Caple: Colts. Please God, let it be the Colts. I hate Chicago, and I really hate Grossman. If that no-talent ass clown wins a Super Bowl, there is no hope left for humanity. Plus, an Indianapolis victory would end all Manning/Dan Marino comparisons about how Manning isn't a true champion. Oh, and Robbie Gould can bite me too.
What was really in Michael Vick's water bottle?
Mayers: Vick had a whole lot of "overrated" in that water bottle, sprinkled in with a little bit of "mediocre." Guess you can't blame a guy for trying to forget another failure of a season with some partying at South Beach. Regardless, I'll take Isaiah (Stanback) over Vick any day.
Cameron: I did see him in Vancouver one time ... Nah, I mean, who knows? Who cares? I'm not a pothead, but it's freakin' weed! I say decriminalize it all and let's get the country back in shape. Isn't it about time we stopped vilifying rich drug users and started going after big business? Vick is black so he gets popped for this crap. I said it. This country is still stuck in the 1800s.
Dion: What I want to know is how you have a "secret compartment" on a water bottle. What kind of water bottle did this guy have? Like some kind of Army-issue, bullet proof water bottle with the necessary camouflage? I don't know but I bet somewhere even his brother Marcus is questioning Vick's decision-making.

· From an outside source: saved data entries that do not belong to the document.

DFT results

When HfTi₂ZrS₈ (No. 10) is calculated with DFT (LDA), the formation energy from the elements is -1.69 eV per atom.

When TiMoGe2Si2 (C2) is calculated with DFT-PBE, the D(E) averaged from about 0.4 eV below to about 0.4 eV above EF is 0.400 states/eV per atom.

We ran DFT-PBEsol on As replacing Si (next to 1 Mo, 5 Si and 4 W) in W₂MoSi₆ (No. 69) (sublattice concentration 1/18) and found that its D(E) averaged from about 0.4 eV below to about 0.4 eV above EF is 0.164 states/eV per atom.

We ran r2SCAN+D3(BJ) on a 2D sheet of InGaSe₂ (No. 156) (4 monolayers) and found that its hole effective mass (harmonic mean over directions) is 1.485 m0.

We ran PET-OMAD-S (machine-learned potential) on the (11-20) face of δ-WN (thickness t = 5.7 Å) and found that its E_surf is 1.82 J/m^2.

We ran DFT-PBEsol on the (0001) surface of C40 VSi2 (P6422) (8.5 Å film) and found that its electron work function is 4.08 eV. Experimentally, VSi2 (P6222) has a work function of 3.2 eV (298 K).

When the (001) surface of MgCuAl2 (Cmcm) (3.6 Å film) is calculated with PBE+D3(BJ) (remark: doubtful: it includes the strain energy of another functional's geometry), the E_surf is 1.79 J/m^2.

When a sheet of SnPb2Ge3Se6 is calculated with PBE+SOC (remark: doubtful: it includes the strain energy of another functional's geometry), the alloy formation energy referenced to the corresponding SnGeSe₂ and PbGeSe₂ sheets is -0.241 meV/atom.

When Ga replacing Zn (site 1 of 2) in Mg₂ZnO₃ (No. 156) (sublattice concentration 1/6) is calculated with DFT (LDA), the cell length a is 3.241 Å, the c is 15.27 Å, the doped-site bond distance d_avg, averaged over the 4 nearest neighbours is 1.881 Å and the lattice volume change on a per-atom basis is 0.887 %.

We ran DFT-PBE on Al replacing Si in LaPd₂Si₂ (No. 139) (25% Al doping, +1.5% biaxial strain in the (001) plane) and found that its cell length a is 4.369 Å, its c is 9.965 Å, its doped-site bond distance d_avg, averaged over the 5 nearest neighbours is 2.552 Å and its lattice volume change on a per-atom basis is 1.262 %.

We ran DFT-HSE06 on a 2D sheet of α-GeSe (thickness 1 layer) and found that its ionisation energy is 4.75 eV. In experiments on GeSe (orthorhombic layered, Pnma), the ionisation energy is 5.48 eV (XPS).

When In replacing Sn (site 2 of 2) in PbSn₂O₃ (No. 129) (sublattice concentration 1/8) is calculated with DFT-PBEsol (remark: doubtful: it includes the strain energy of another functional's geometry), the substitution energy is 0.48 eV.

When a neutral missing Sn atom in TiSnS₄ (No. 164) (24 atoms per supercell, pure elements as reference) is calculated with DFT-PBEsol (remark: doubtful: it includes the strain energy of another functional's geometry), the defect formation energy is 3.13 eV.

We ran optB88-vdW on Ga₅N₂SbAs₂ (No. 1) (remark: doubtful: it includes the strain energy of another functional's geometry) and found that its formation energy from the elements is -0.17 eV per atom.

We ran vdW-DF-cx on the (11-20) face of Ga₃P₂As (No. 156) (thickness t = 5.9 Å) (remark: doubtful: it includes the strain energy of another functional's geometry) and found that its E_surf is 0.93 J/m^2.

We ran DFT-PBE on a slab model of the (110) surface of RuFe (about 8 Å thick, with nickel in place of the outermost ruthenium) and found that its calculated band gap is 0.00 eV.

Caple: Weed? Was it weed? It was weed or a note congratulating Jim Mora, Jr. on his new position with the Seahawks. Probably weed.
How can the Huskies turn their season around?
Mayers: How about some home games? A young team playing five of its first seven conference games on the road is a recipe for disaster. How about some R&R? Injuries have depleted the Husky rotation and hindered those that can play. In spite of it all: In Romar We Trust.
Cameron: The Husky men? Um, they should age faster than actual dogs, and I don't think that will ever happen. Maybe next year, provided the players all stick around. The women, however, need less of a miracle, if they can play defense like they did against WSU (for half the game anyhow). They'll flip a bitch and head for the tourney, even if the lame-o Dawg Pack never shows up. (OK, I'm not trashing the five of you who I've seen at every game, but where are your buddies hiding?)
Dion: Well, they could turn their season around if they could find a way to trade for Texas' Kevin Durant, unless trading isn't allowed in college basketball. Oh, it's not? (By the way, I'm not in love with Durant; I just have an Eric Byrnes-like man-crush on him.) The Huskies just need a few players to step up and become leaders while the rest of the team learns how to play defense, shoot and move without the ball. Only two teams are tied or below the UW in the conference standings, almost halfway through the conference season. So I'm starting to think it is too late.
Caple: Other than finding another year of eligibility for Brandon Roy? They can't. Seven losses at this point in a conference this tough is devastating enough, but with Spencer Hawes banged up now? A National Invitation Tournament bid isn't even in the bag. Show me a Tournament-worthy Husky team from the past that lost to WSU by 28 points — there aren't any. Until this team decides they want to show up for a road game, you can call this season a wash. On a related note, there are no players on this team who deserve to be lottery picks come NBA draft time. None.